- Exercise brief:
Report the number of lines in the material below that contain "plane", without any other words.

[[ Task data open ]]

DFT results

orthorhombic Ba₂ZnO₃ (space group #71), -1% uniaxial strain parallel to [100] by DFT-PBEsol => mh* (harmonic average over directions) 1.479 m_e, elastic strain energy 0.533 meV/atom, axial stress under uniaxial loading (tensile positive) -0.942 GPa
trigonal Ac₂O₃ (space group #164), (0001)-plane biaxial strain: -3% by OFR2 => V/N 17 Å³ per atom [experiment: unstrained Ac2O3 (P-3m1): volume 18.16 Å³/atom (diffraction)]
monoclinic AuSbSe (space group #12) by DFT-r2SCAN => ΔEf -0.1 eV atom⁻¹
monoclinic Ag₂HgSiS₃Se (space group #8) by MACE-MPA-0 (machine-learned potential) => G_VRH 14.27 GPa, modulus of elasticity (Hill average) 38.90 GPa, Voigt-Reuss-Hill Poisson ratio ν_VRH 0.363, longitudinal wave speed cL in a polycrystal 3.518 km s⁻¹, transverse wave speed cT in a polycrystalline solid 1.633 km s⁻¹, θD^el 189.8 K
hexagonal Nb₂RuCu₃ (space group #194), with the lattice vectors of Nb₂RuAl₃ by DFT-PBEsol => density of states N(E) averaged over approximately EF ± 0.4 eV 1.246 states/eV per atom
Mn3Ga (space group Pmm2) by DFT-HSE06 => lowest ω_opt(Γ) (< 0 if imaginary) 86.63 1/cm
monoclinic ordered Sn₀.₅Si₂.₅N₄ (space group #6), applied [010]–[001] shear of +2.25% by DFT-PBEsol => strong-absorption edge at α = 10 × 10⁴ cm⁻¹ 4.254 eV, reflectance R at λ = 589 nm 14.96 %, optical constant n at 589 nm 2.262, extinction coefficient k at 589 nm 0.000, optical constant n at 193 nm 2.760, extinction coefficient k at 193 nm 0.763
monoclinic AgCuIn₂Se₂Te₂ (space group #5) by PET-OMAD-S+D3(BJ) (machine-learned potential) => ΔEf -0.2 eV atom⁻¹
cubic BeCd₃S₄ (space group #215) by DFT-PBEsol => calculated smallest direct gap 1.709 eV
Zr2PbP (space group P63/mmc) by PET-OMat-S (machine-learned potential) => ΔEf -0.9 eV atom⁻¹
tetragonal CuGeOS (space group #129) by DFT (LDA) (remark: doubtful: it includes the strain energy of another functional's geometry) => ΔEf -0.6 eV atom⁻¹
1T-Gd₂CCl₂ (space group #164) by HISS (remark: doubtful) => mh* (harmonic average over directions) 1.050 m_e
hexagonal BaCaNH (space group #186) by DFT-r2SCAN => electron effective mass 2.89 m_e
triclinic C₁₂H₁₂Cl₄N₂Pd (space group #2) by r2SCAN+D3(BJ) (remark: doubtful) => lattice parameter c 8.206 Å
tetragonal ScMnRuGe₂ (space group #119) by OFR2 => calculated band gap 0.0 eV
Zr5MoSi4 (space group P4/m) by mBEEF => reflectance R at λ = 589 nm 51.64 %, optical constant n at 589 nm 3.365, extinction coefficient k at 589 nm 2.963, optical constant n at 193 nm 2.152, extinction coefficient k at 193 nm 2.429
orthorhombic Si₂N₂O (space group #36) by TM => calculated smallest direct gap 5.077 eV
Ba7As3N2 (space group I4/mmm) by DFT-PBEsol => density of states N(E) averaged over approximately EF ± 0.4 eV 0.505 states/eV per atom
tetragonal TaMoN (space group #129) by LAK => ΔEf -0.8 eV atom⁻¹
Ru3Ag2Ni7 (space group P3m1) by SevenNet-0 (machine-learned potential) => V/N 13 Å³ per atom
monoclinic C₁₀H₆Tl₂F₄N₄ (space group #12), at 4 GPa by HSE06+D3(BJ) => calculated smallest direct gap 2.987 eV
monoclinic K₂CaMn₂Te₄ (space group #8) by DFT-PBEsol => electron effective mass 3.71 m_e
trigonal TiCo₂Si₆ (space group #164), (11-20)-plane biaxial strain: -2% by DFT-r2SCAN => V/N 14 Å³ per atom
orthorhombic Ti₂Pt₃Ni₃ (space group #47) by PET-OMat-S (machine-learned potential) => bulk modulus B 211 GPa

[[ Task data closed ]]

- Solution below:
2